Sep 11, 2011 16:14
It was the Fall after I graduated, and I was working a temp job in Madison. It involved sitting in a windowless room all day, taking staples out of forms, and putting them into piles. Usually to help alleve the boredom I would listen to music or NPR on my walkman. That Tuesday morning, the two other temps and I were having a rather pleasant conversation about how we liked Madison. Then somebody came in the room and told us about the Twin Towers. My first reaction was, "Well that had to be terrorism." Figuring a plane flying into one tower could have been an accident, but not both. One of the other temps, a man in his early 30's, got excited. He decided he was going to march by the Capitol and declare his support of the event. He lied to our supervisors saying he knew someone in New York, and left work early. Later when the supervisors found out the truth, we got an apology from the president of the company, and we never saw that other temp again.
We spent the better part of the day watching the footage on a TV that somebody set up in the main office. In the little bit of time I was working, I commented to the other temp, an older lady, about how the situation reminded me of the Kennedy assassination. She shot back, "How would YOU know? You weren't alive then!" (Did I mention this lady was as dumb as a box of rocks?)
Later that evening there was an ecumenical prayer service on Library Mall in Madison. A group of us of all different faiths: Catholic, protestant, Jewish, Muslim....all stood together and sang patriotic songs, and cried. I remember thinking "Now we're part of the rest of the world"....as the day before, an event like that, would be something I'd picture happening in some distant country.
Then I called my mother. She'd been looking at the pictures of our trip to New York City in 1993. We actually went to the top of one of the Twin Towers. At the time, my sister was nervous, because it hadn't been that much time since the bombing had happened. My father reassured my sister that because the bombing had happened once, it "wouldn't happen again."

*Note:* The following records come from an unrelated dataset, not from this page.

Simulation summary

Formula & Case & Method & Remark & Result \\
\hline
an adlayer of CH3C on Si-terminated ZrSi2(021) (axes c < a < b) & 0.92 nm² cell & r²SCAN+rVV10//rev-vdW-DF2 & not checked against measurements & average formation energy per adsorbate with respect to CH$_4$ and H$_2$ gases, 1.1 adsorbates/nm² 1.62 eV; average formation energy per adsorbate with respect to CH$_4$ and H$_2$ gases, 2.2 adsorbates/nm² 1.63 eV; average formation energy per adsorbate with respect to CH$_4$ and H$_2$ gases, 3.3 adsorbates/nm² 1.64 eV; average formation energy per adsorbate with respect to CH$_4$ and H$_2$ gases, 4.4 adsorbates/nm² 1.81 eV; average formation energy per adsorbate with respect to CH$_4$ and H$_2$ gases, 5.5 adsorbates/nm² 1.94 eV; average formation energy per adsorbate with respect to CH$_4$ and H$_2$ gases, 6.6 adsorbates/nm² 2.04 eV \\
the aqueous cleavage of the Si-H bond of Si(OSiH3)(SiH3)(OH)-H (a cluster model of silicon with oxygen) by HF2⁻ & 3 further explicit waters, etchant at 1 mol/L, associative path & PBE0-D3(BJ)/SMD//B3LYP-D4 & this method missed its lab check & Gibbs free energy of activation ΔG‡ at 25 °C for the greatest climb from the reactants or any previously reached minimum 48.7 kJ/mol; lg(k/s⁻¹) per bond from Eyring theory at 25 °C and c(etchant) = 1 mol/L 4.3 \\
{"compound": "Ti2VO5", "space_group": "#15", "method": "r2SCAN+U", "magnetic moment [μB per atom]": 0.0}
{"compound": "Nd2Ti3O8I2", "space_group": "Pbcn", "method": "r2SCAN+rVV10", "remark": "4f moments left out", "magnetic moment [μB per atom]": 0.0}
{"compound": "ordered LiSn0.5Ge0.5S2", "space_group": "#121", "method": "r2SCAN", "magnetic moment [μB per atom]": 0.0}
{"compound": "Mg3Hf2Ni2", "space_group": "#65", "method": "r2SCAN", "magnetic moment [μB per atom]": 0.0}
We ran ωB97X-D3(BJ) on gaseous TiS (name: titanium monosulfide) and found that its titanium–sulfur distance is 2.059 Å.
Simulation summary

formula  functional  r(C···Si) of the scissile bond in the transition structure [angstrom]  modulus of the imaginary harmonic frequency of the transition structure on a rigid slab [cm^-1]  Bader charge on the adsorbate in the transition state (net) [e]  zero-point energy contribution to the forward activation barrier [eV]
elementary step SiClCH₃* → CH₃* + SiCl* over the Si termination of hexagonal MoSi₂(101̄1)  rev-vdW-DF2  2.19  226  -0.30  -0.04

Calculated properties

Q: What does HSE06+D3(BJ) give for an O dangling bond (backed by three Hf) near the interface of amorphous HfO2 on monolayer WS2 (in the amorphous HfO2, 1.5 Å away from interface 2) (remark: one site in one model; shallow levels aren't counted; the defect moves or rebonds away from this site)?
A: The stable charge q (EF at the ML WS2 VBM) is 1 e and the stable charge state with the Fermi level at the conduction band minimum of monolayer WS2 is -1 e.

Like most Americans, I initially was only marginally affected by 9/11. Everybody I knew in New York and D.C. were fine. I tend to see it as one of those milestones for me that my last bit of childhood was over. A few weeks later I moved away from Madison to a job and a community that were not a good fit.....and then the next 4 years after that, living with my parents and floating from temp job to temp job, until I finally got into teaching.
10 years later I'm a librarian again, a job title I haven't had officially since 2002. In my life, I feel like I'm getting a second chance.....that this time I have the chance to get it right. And I'm hoping the country does the same.